Your instructions:
Using the forum thread on self-extracting archives, explain why Steve Revill considers it an important benefit that these archives are stand-alone. Keep the explanation to one or two sentences.

Study text:
Self-extracting archives
Pages: 1 2
Steve Revill (20) 1361 posts |
There are now self-extracting versions of the UnTarBZ2 tool and HardDisc4 images on the download pages. These simply have to be downloaded onto a RISC OS system, given the ‘Utility’ filetype (&FFC) and then run. They will decompress their contents into the same location as the archive. The important benefit of doing things this way is that these archives are stand-alone. You do not require any additional software do decompress them – unlike zip, tar and bz2 archives. There is also a self-extracting version of the tool which we used to create these archives. This is supplied by 7th software and is free for anyone to download and use to create their own archives. ROOL will probably move over to using self-extracting archives for all RISC OS binary releases in the near future. Eventually, we hope to supplement our downloads pages with a proper software packaging system. |
James Lampard (51) 120 posts |
Er, why? Surely the universally supported PKZIP format is a far smarter choice than a file that you have to set to type &FFC and then run. Any of the standard archive types can be read on any platform, your oddball format would seemingly be limited to RISC OS. |
Theo Markettos (89) 919 posts |
I haven’t tried CreateSEC, but if it outputs in PKZIP format with a self-extracting header it should be OK. Infozip is capable of skipping any extraneous stuff and finding an embedded PKZIP. I don’t know if other tools like WinZip do, though. I do poke around RISC OS Zips on other platforms from time to time, so something that was only decompressable on RISC OS would be a pain. |
Jeffrey Lee (213) 6048 posts |
I’m in agreement with James and Theo here – if you’re going to replace everything with self-extracting archives then PKZIP would be a better internal format (even if it would most likely add a dependency on the Shared C Library being present). Apart from allowing people on other platforms to extract the archives, and providing a better compression ratio than Squash, it would also provide a handy solution to the problem of being unable to extract archives that are larger than RAM (since you should just be able to load them into any half-decent RISC OS zip program instead). Judging by Wikipedia, it looks like PKZIP’s “Shrink” format uses LZW - so in theory you could create a PKZIP-compatible self extractor that can still be decompressed using the Squash module (thus keeping the current system’s advantage of a small header size and no SCL dependency) |
Andrew Hodgkinson (6) 465 posts |
The reason for doing this is sanity. Recently, both Steve and I tried to set up RPCEmu from clean using public components only, to test the IOMD ROM. Before trying an unstable ROM, though, it made sense to try RISC OS 3.71 first. So I got hold of a 3.71 ROM, downloaded RPCEmu and:
So…
It’s not quite so bad just for RISC OS 3.71 because you could ignore UnTarBZ2, mostly; in fact you’d probably ignore the ROOL site altogether since you already have your own ROM and thus presumably your own RISC OS machine anyway. If you want RISC OS 5, though, you have this ridiculous boostrapping process and all sorts of trouble with 26-bit and 32-bit variants, with much of the trouble boiling down to filetypes and HostFS.

Source material:
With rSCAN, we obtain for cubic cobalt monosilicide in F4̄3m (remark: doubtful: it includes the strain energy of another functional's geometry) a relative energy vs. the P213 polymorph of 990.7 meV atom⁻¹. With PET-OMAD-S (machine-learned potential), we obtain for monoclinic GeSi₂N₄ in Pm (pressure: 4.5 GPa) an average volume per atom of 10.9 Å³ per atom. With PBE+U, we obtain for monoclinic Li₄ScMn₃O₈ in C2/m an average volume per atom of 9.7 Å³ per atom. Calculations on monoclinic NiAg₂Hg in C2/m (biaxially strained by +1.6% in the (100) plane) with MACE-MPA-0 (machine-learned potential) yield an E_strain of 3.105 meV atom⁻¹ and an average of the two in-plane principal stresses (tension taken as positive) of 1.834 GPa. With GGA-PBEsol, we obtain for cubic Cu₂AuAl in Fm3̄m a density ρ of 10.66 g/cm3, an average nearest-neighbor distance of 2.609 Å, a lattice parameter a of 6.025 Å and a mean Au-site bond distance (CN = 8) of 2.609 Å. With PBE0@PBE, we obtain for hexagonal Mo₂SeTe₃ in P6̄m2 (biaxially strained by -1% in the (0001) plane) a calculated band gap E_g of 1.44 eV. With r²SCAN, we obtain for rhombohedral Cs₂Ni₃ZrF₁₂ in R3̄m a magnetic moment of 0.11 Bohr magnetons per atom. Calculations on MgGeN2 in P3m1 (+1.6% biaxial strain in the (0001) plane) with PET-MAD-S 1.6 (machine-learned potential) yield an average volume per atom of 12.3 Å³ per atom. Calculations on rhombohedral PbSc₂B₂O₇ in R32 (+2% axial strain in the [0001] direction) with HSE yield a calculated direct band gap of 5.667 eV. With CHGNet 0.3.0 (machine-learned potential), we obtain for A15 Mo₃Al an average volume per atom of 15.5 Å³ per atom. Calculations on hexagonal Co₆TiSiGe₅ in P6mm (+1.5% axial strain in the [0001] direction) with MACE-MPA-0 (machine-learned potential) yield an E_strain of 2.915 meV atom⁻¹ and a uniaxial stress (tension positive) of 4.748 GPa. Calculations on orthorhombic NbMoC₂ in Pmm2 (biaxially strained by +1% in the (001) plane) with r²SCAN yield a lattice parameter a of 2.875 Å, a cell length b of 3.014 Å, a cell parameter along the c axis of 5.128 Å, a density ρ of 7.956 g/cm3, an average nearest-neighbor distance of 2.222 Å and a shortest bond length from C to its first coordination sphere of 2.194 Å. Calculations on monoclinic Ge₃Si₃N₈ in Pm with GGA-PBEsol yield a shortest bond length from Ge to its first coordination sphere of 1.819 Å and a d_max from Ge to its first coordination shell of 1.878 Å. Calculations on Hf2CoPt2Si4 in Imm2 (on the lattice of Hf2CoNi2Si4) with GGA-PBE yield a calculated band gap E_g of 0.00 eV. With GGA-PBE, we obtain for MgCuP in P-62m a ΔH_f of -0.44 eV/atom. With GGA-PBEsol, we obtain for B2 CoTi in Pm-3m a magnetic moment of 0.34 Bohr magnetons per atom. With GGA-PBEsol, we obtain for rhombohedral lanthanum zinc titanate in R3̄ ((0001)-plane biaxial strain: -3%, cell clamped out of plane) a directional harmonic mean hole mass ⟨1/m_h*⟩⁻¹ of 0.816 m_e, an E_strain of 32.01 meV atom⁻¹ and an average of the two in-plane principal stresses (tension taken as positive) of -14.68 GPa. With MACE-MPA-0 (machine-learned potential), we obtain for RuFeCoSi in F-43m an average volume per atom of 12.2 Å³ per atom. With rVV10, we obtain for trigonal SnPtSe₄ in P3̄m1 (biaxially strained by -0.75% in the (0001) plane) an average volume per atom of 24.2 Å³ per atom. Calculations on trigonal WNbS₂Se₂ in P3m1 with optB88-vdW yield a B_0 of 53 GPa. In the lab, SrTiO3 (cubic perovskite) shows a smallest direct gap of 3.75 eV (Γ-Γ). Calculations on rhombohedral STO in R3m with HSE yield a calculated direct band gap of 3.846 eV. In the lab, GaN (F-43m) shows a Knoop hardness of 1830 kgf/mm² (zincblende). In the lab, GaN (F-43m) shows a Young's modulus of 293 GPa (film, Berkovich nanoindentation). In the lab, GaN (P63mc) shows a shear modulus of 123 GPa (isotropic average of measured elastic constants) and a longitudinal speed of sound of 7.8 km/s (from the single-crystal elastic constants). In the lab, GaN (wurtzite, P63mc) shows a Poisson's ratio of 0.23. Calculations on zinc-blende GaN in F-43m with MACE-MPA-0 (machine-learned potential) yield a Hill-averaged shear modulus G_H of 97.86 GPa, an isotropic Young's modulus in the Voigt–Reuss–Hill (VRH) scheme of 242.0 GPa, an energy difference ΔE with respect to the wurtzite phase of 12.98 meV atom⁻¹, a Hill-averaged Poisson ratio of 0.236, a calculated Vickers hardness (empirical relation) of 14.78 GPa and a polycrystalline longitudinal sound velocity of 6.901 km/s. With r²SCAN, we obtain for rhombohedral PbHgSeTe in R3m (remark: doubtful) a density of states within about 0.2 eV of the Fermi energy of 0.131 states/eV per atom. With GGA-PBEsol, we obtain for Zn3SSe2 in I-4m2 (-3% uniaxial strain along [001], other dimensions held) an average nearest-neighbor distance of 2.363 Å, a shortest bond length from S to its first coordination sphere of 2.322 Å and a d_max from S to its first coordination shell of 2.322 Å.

Answer section:
Because the archives are stand-alone, no additional software is required to decompress them, unlike zip, tar and bz2 archives.